Khizr Khan joining conversation at Southern in the Veterans’ Center.
Khan said supporting veterans running for office is close to his heart because they wore the same uniform as his son Humayun – who was killed in Iraq in 2004. He said the “phenomenon” of veterans running for office was really positive.
“The more veterans we have in our government, in our system of government and our Congress,” said Khan, “we are better served.”
Throughout the dialogue, Khan answered questions and spoke about the Constitution. He said no other country in the world has written their constitution the way the United States has. He said his favorite part is the First and the Fourteenth Amendments.
“It’s an amazing document,” said Khan, “look at the result of it. We have so far been a beacon of hope to the rest of the world.”
When asked whether immigrants have more appreciation for the rights granted in the Constitution than citizens who were born in the United States, Khan said there is a natural lack of appreciation among those who enjoy their liberties from birth. He said when he first read the document he could not imagine that one day he would become part of the nation that has those liberties guaranteed.
“When I went to take the oath of citizenship, I paused outside the courtroom before I entered and I reflected on what is about to happen,” said Khan. “What was about to happen is I was about to become a dignified human being. It is that that the rest of the world aspires to have in their life.”
Jack Mordente, director of Veterans’ Services, said while Khan had thanked him and the other veterans there for their service, he wanted to thank him for his and for the sacrifice he made. He then gave Khan a stole that Veterans’ Services give to graduating veterans to wear with their cap and gown.
Jack Mordente, director of Veterans’ Services, among those present.
“As you can see, it reads ‘Valor and Respect: United States Veteran,’” said Mordente. “And I would like to give this to you – on behalf of your son.”
Khan said he would place it in a spot in his living room dedicated to his son’s books, medals, and other items. Afterward, Khan was asked if President Donald Trump adequately advocates for the men and women serving in the Armed Forces.
A gift from Jack Mordente to Khizr Khan in honor of Khan’s son, Humayun Khan, who was killed in 2004 while deployed in Iraq.
“I don’t think so, but anything coming from me would be considered political,” said Khan. “But I must say as a parent, that this careless attitude toward deploying our men and women in harm’s way, it should not be such. It should be as our military leaders, senior military leaders, are doing. They’re making announcements, they’re not tweeting, they’re not issuing statements and threats. Because they know the cost.”
Brokk Tollefson, a senior sociology major who served four years active duty in the Marine Corps, including a tour in Afghanistan, said he didn’t think that the event would be a big deal but wanted to stop by. He said when he found out it was Khan who was speaking he decided to stay. Tollefson talked with Khan about how he had lost friends while he was in Afghanistan and said he wanted to ask him about his perspective on losing someone.

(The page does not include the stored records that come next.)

Calculated properties

Compound & Symmetry & Case & Theory & Result \\
\hline
Sr4PBiO & I4mm & - & r²SCAN & V/N 29 Å³/atom \\
Si$_3$C & Imm2, orthorhombic & -4.5% isotropic strain within the (001) plane & r²SCAN & electronic DOS in a window of about ±0.2 eV centered on the Fermi energy 0.185 states/eV per atom; strain energy E$_s$ 45.18 meV per atom; half-trace of the in-plane stress tensor (compression negative) -10.66 GPa \\
InAl$_3$N$_4$ & Amm2, orthorhombic & -0.8% [100] uniaxial strain & r²SCAN & strain energy E$_s$ 0.708 meV per atom; uniaxial normal stress (compression negative) -2.269 GPa \\
MnCuFe$_2$Pt$_2$Ni$_6$ & I4mm, tetragonal & - & GGA-PBEsol & E$_{form}$ 0.0 eV per atom \\
iridium (Ir) & I4/mmm, tetragonal & - & GGA-PBEsol & electronic DOS in a window of about ±0.2 eV centered on the Fermi energy 1.188 states/eV per atom; Fermi-surface average of v$_F$ 6.515 10⁵ m/s \\
B$_2$NAs & P$\bar{4}$m2, tetragonal & under 5 GPa & r²SCAN & unit-cell parameter a 2.966 Å; c 4.251 Å; calculated density 4.908 g/cm^3; ⟨d$_{NN}$⟩ 1.769 Å; d$_{min}$(B–first shell) 1.703 Å; longest B bond length in the first coordination shell 1.703 Å \\
Pb$_3$HgS$_2$Se$_2$ & R3m, rhombohedral & - & DFT-LDA & calculated band-gap energy 0.2 eV \\
LiHgSeI & R3m, rhombohedral & - & HSE & V/N 31 Å³/atom \\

Brokk Tollefson, who served four years in the Marine Crops, took the conversation in the direction of loss and the service of veterans.
“I feel like his experience and my experience may intersect at some point but I thought it was a very appropriate question,” said Tollefson. “Honestly, I thought that’s why he was here today too. He could have delved into some of the political stuff – maybe some stuff about our current president. But he was really here today to talk about veterans and their service and loss.”